● REQUIRED ACTION:
Transcribe exactly the lines that fall between the one holding "O -4.512 -1.696 -0.585" and the one holding "O -11.006 -5.511 -3.102", inclusive, from the entries below.

*** Opening of INFORMATION SHOWN ***

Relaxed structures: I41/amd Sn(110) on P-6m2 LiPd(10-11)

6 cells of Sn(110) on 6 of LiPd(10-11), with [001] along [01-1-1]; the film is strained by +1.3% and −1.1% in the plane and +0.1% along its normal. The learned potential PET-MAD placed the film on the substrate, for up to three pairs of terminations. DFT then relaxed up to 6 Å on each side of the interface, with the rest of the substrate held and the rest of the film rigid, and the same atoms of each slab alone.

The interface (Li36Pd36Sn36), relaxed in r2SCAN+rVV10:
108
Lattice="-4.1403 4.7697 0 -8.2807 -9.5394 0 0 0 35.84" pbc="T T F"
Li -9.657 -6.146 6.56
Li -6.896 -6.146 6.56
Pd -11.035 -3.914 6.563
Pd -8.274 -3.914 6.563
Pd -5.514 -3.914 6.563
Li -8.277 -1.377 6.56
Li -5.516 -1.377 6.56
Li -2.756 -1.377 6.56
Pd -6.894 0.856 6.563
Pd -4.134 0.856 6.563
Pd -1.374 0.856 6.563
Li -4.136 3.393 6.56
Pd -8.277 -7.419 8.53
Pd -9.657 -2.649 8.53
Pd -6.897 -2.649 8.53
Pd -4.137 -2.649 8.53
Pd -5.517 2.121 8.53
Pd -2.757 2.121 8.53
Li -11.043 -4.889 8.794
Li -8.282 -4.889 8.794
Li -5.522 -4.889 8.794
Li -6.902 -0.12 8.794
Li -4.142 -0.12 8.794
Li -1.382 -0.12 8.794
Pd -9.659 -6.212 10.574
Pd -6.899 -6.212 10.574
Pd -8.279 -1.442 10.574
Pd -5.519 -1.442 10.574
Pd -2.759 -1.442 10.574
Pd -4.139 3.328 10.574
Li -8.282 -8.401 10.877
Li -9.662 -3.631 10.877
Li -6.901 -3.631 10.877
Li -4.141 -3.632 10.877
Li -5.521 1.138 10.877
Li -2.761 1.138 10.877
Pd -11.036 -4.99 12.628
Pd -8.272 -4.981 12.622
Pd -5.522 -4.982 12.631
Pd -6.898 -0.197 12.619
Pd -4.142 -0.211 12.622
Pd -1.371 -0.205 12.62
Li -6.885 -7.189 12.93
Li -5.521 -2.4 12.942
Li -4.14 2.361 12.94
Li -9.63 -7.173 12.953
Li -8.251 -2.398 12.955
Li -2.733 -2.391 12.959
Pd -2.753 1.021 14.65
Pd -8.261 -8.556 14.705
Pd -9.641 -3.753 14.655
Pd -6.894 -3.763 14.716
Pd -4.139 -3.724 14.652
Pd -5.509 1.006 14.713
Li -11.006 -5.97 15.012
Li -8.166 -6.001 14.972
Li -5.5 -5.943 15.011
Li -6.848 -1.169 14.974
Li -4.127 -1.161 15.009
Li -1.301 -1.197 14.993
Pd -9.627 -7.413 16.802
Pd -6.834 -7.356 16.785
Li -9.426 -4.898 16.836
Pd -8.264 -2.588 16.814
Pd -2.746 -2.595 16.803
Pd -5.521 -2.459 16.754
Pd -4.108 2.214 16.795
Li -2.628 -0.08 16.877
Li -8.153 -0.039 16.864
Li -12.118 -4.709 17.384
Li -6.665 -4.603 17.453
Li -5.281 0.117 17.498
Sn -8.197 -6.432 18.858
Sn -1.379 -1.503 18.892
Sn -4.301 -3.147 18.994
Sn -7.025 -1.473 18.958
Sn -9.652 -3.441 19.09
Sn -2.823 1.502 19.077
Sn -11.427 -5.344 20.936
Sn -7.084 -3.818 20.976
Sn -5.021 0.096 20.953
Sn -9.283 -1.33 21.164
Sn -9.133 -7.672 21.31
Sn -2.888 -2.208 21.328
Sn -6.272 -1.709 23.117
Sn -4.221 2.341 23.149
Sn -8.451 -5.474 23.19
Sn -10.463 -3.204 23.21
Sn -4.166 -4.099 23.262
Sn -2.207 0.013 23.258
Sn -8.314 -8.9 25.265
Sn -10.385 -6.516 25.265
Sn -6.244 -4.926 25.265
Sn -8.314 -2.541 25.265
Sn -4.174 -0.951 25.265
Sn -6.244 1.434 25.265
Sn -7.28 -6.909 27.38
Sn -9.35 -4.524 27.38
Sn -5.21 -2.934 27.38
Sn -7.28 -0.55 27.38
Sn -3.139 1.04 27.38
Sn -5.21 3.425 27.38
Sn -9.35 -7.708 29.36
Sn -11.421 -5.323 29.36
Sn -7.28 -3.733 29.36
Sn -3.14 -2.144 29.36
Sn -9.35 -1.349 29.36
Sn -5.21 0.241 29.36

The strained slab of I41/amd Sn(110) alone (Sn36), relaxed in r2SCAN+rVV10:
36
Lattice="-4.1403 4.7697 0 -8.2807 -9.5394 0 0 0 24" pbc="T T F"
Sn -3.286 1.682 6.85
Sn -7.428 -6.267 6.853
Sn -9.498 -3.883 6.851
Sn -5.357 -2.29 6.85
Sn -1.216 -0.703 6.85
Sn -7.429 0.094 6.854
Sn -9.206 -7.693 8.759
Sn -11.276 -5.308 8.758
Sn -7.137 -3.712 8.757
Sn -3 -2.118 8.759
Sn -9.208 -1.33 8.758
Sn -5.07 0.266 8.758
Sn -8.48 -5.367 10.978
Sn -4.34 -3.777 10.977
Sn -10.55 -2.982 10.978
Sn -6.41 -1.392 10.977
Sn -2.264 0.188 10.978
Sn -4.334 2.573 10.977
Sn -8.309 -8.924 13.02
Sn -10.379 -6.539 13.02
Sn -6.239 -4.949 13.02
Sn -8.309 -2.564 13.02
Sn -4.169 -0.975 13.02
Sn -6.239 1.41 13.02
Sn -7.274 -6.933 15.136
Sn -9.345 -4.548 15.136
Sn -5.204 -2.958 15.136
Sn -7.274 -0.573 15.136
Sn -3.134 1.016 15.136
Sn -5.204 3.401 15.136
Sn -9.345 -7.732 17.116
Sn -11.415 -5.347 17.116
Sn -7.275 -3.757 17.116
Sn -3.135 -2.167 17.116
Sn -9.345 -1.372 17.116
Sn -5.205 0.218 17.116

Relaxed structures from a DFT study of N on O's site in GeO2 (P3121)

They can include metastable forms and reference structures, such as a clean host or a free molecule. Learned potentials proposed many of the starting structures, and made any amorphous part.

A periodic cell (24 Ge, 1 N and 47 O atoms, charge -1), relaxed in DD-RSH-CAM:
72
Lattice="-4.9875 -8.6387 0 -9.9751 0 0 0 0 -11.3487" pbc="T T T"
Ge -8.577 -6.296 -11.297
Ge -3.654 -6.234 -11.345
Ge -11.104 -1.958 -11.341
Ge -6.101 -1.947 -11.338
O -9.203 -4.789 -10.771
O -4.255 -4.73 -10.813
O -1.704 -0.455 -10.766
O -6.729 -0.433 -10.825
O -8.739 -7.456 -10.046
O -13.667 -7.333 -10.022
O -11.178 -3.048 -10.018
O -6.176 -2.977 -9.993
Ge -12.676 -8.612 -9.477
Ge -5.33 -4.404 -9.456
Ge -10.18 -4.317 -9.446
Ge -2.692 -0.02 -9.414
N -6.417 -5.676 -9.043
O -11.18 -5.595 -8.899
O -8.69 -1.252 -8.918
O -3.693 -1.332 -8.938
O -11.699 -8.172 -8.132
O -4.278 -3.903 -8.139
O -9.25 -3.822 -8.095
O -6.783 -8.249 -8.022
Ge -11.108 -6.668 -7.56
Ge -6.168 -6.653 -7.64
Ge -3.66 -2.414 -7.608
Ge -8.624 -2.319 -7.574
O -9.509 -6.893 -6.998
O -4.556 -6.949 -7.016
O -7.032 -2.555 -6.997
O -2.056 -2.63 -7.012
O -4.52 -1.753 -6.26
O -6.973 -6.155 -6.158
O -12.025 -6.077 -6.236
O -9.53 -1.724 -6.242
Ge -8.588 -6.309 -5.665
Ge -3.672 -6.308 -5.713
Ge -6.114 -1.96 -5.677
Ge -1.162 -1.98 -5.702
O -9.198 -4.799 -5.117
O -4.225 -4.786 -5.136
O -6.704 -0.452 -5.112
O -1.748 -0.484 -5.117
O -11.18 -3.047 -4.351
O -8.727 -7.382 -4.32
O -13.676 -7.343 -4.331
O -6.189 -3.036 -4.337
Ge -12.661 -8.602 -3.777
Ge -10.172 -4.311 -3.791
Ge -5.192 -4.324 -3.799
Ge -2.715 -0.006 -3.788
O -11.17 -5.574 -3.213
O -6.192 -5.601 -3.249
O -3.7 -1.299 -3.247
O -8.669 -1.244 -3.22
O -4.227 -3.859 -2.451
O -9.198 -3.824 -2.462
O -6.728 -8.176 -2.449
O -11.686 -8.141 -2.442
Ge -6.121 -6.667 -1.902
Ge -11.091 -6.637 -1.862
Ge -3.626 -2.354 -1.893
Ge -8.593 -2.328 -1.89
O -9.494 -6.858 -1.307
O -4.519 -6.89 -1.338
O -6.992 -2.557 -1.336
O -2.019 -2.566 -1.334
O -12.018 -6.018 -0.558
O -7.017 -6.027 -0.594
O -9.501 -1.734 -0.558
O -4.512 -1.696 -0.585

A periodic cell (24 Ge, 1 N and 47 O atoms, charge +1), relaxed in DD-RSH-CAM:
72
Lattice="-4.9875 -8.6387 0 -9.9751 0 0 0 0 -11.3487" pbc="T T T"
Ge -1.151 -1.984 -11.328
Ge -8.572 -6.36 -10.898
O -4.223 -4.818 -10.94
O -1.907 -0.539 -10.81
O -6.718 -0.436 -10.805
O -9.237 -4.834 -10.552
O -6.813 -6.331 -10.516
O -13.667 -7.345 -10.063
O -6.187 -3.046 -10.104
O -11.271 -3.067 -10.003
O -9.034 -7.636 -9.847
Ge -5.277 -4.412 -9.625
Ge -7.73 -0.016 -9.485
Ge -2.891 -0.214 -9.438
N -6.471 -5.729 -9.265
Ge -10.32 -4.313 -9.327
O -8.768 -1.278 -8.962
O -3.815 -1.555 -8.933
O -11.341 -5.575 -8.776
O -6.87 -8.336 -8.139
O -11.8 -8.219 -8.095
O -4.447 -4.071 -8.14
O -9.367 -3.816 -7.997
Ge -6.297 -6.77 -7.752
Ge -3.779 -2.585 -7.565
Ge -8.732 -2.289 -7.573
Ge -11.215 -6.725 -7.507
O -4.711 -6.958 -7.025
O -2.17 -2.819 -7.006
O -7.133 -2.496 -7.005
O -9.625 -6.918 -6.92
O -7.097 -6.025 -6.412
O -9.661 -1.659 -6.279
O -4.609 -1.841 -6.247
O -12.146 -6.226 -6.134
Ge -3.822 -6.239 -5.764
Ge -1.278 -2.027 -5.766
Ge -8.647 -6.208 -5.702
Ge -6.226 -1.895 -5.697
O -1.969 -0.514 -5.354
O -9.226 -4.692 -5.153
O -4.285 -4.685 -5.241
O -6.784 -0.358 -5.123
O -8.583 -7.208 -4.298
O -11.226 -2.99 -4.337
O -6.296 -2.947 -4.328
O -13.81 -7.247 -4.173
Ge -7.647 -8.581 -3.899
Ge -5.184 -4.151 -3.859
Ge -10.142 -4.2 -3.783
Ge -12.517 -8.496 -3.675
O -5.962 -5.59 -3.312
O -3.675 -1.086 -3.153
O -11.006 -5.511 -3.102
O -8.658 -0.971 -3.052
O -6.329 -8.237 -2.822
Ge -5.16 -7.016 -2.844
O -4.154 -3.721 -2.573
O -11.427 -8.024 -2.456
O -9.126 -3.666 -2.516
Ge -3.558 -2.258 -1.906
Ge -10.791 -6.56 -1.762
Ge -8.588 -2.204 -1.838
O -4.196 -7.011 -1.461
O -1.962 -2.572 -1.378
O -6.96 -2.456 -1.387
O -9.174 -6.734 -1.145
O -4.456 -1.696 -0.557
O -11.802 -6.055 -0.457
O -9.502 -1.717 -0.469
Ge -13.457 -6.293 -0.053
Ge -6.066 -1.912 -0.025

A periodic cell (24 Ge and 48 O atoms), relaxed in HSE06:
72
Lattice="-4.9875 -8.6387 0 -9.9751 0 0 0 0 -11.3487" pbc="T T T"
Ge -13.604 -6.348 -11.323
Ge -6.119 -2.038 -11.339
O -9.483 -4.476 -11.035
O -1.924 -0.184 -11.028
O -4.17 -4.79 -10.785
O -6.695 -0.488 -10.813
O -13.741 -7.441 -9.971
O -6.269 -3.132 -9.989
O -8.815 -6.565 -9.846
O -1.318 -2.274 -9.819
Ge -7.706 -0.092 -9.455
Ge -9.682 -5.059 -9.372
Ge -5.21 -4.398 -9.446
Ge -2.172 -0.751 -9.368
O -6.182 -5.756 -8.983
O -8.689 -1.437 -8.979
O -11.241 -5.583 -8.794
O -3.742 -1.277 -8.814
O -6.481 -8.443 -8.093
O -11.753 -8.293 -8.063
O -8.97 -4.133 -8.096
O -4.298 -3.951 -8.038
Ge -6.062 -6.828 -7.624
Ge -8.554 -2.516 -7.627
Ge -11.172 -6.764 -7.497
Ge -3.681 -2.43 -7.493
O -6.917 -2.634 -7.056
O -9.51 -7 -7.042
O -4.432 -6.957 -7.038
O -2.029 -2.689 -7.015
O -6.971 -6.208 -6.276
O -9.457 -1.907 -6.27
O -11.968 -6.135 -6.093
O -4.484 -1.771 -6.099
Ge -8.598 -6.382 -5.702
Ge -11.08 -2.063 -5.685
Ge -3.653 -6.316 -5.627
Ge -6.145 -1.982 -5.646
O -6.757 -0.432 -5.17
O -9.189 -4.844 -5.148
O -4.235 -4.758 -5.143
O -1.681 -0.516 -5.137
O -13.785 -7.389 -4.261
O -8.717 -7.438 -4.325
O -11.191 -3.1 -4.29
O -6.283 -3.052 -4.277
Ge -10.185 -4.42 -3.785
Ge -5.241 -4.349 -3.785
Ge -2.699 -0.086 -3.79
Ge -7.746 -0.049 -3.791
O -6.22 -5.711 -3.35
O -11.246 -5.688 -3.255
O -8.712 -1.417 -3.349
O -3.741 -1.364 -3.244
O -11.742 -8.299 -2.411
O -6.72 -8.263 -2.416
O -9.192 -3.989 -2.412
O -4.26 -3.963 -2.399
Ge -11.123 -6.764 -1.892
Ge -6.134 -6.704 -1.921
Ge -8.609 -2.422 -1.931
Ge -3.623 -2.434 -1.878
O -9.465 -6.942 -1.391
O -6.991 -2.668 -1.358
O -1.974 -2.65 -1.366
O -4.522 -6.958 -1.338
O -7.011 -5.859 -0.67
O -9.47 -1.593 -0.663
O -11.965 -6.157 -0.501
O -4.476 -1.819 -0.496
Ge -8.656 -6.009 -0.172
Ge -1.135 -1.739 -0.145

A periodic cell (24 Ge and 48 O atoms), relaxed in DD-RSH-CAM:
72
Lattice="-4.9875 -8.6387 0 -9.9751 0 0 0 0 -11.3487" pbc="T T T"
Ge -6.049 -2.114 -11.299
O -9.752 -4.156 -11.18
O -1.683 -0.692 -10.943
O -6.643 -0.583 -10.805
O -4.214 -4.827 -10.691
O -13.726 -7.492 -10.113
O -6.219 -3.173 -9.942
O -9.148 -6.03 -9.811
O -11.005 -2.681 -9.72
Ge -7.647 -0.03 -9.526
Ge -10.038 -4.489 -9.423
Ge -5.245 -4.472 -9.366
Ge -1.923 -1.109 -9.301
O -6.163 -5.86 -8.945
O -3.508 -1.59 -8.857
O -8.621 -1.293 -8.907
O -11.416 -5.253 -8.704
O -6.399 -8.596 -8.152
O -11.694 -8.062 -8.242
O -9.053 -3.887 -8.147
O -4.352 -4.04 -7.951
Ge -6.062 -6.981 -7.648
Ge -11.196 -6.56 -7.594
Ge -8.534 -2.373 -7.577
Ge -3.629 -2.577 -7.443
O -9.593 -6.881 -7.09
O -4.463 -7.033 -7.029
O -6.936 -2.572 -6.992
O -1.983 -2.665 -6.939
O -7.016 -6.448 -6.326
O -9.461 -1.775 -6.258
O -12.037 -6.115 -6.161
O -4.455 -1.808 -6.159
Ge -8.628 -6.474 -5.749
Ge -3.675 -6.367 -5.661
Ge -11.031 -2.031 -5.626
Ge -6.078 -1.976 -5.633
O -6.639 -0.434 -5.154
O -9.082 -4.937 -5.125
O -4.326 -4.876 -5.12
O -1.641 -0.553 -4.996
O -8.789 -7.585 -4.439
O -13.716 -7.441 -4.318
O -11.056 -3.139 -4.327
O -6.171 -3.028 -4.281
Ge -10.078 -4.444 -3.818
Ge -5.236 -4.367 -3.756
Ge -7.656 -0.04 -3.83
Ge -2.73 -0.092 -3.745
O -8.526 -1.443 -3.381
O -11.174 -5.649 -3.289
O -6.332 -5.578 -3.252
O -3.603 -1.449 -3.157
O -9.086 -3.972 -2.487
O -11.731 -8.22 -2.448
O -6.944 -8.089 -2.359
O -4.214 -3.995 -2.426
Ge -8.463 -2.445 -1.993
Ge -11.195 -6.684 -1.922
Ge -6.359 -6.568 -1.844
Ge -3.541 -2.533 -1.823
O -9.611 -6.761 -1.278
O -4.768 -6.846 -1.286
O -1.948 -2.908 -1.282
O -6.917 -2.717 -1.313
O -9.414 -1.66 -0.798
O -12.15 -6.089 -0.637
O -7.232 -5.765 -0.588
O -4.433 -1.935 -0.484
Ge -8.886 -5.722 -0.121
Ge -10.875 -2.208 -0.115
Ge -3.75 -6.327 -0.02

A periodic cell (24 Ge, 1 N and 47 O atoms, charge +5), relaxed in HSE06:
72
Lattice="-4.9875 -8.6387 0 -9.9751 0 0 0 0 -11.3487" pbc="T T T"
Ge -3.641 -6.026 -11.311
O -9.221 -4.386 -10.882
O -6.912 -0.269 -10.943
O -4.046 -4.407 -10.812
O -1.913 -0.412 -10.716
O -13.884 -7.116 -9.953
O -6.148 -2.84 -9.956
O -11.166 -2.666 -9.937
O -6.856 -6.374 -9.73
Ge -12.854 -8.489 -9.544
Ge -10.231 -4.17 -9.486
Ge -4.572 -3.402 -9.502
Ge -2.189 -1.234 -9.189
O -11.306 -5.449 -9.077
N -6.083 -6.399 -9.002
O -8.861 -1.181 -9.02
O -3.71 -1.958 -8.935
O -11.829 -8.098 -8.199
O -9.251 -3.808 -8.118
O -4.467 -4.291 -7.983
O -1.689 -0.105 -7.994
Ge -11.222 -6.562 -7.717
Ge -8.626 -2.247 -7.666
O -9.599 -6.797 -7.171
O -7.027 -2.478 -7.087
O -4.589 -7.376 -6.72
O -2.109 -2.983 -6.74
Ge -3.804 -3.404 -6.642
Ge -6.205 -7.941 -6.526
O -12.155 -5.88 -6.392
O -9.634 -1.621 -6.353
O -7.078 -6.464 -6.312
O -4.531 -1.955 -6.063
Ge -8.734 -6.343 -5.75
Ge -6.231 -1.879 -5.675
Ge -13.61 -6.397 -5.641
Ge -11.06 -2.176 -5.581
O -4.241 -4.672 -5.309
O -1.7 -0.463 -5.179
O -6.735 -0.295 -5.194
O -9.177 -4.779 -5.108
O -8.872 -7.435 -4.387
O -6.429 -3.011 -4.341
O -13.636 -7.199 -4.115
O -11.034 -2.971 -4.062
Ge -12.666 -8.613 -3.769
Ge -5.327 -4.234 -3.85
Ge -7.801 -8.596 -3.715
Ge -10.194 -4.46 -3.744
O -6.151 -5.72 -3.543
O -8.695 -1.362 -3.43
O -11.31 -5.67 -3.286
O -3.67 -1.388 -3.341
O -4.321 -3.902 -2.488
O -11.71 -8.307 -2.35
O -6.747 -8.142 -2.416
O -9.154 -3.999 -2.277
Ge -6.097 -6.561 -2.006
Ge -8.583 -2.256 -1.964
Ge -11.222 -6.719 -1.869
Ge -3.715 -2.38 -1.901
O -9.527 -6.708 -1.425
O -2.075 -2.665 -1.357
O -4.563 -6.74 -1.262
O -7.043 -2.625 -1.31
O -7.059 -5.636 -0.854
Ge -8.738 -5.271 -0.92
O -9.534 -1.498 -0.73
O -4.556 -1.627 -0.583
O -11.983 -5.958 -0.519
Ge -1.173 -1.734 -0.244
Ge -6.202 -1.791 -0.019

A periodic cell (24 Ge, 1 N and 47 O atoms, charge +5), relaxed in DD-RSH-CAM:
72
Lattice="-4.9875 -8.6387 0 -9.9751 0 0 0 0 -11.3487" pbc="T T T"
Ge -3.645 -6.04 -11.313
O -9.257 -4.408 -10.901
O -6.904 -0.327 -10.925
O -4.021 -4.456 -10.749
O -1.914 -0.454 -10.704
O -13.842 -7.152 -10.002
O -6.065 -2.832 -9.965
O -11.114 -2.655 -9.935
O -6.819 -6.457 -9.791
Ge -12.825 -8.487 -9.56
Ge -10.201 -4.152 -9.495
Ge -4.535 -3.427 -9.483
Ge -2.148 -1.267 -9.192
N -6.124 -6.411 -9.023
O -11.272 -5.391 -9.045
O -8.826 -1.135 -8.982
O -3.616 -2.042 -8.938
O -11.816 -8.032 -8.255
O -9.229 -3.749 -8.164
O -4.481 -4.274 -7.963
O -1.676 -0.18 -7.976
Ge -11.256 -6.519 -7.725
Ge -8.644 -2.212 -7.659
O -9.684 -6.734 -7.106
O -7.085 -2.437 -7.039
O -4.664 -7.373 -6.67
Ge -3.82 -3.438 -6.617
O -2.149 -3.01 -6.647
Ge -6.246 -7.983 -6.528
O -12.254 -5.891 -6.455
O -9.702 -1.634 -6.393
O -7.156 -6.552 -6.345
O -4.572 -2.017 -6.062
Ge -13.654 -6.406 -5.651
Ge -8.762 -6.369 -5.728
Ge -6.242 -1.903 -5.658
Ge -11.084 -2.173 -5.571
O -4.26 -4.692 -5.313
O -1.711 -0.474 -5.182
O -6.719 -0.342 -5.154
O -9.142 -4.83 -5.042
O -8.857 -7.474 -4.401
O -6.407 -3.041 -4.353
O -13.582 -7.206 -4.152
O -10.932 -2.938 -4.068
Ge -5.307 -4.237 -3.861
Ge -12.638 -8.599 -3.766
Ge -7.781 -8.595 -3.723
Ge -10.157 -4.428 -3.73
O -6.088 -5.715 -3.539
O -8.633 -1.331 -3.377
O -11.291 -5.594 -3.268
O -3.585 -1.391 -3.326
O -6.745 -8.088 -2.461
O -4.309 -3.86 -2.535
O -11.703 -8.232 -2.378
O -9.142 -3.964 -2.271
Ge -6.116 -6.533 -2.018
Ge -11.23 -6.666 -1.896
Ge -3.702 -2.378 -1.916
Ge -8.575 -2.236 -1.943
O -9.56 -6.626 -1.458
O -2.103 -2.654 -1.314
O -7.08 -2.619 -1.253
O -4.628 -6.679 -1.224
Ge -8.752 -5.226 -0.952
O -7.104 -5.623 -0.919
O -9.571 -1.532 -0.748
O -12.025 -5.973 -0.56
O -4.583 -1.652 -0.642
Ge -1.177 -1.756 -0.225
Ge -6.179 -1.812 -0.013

*** Close of INFORMATION SHOWN ***

● RESULT BELOW:
O -4.512 -1.696 -0.585

A periodic cell (24 Ge, 1 N and 47 O atoms, charge +1), relaxed in DD-RSH-CAM:
72
Lattice="-4.9875 -8.6387 0 -9.9751 0 0 0 0 -11.3487" pbc="T T T"
Ge -1.151 -1.984 -11.328
Ge -8.572 -6.36 -10.898
O -4.223 -4.818 -10.94
O -1.907 -0.539 -10.81
O -6.718 -0.436 -10.805
O -9.237 -4.834 -10.552
O -6.813 -6.331 -10.516
O -13.667 -7.345 -10.063
O -6.187 -3.046 -10.104
O -11.271 -3.067 -10.003
O -9.034 -7.636 -9.847
Ge -5.277 -4.412 -9.625
Ge -7.73 -0.016 -9.485
Ge -2.891 -0.214 -9.438
N -6.471 -5.729 -9.265
Ge -10.32 -4.313 -9.327
O -8.768 -1.278 -8.962
O -3.815 -1.555 -8.933
O -11.341 -5.575 -8.776
O -6.87 -8.336 -8.139
O -11.8 -8.219 -8.095
O -4.447 -4.071 -8.14
O -9.367 -3.816 -7.997
Ge -6.297 -6.77 -7.752
Ge -3.779 -2.585 -7.565
Ge -8.732 -2.289 -7.573
Ge -11.215 -6.725 -7.507
O -4.711 -6.958 -7.025
O -2.17 -2.819 -7.006
O -7.133 -2.496 -7.005
O -9.625 -6.918 -6.92
O -7.097 -6.025 -6.412
O -9.661 -1.659 -6.279
O -4.609 -1.841 -6.247
O -12.146 -6.226 -6.134
Ge -3.822 -6.239 -5.764
Ge -1.278 -2.027 -5.766
Ge -8.647 -6.208 -5.702
Ge -6.226 -1.895 -5.697
O -1.969 -0.514 -5.354
O -9.226 -4.692 -5.153
O -4.285 -4.685 -5.241
O -6.784 -0.358 -5.123
O -8.583 -7.208 -4.298
O -11.226 -2.99 -4.337
O -6.296 -2.947 -4.328
O -13.81 -7.247 -4.173
Ge -7.647 -8.581 -3.899
Ge -5.184 -4.151 -3.859
Ge -10.142 -4.2 -3.783
Ge -12.517 -8.496 -3.675
O -5.962 -5.59 -3.312
O -3.675 -1.086 -3.153
O -11.006 -5.511 -3.102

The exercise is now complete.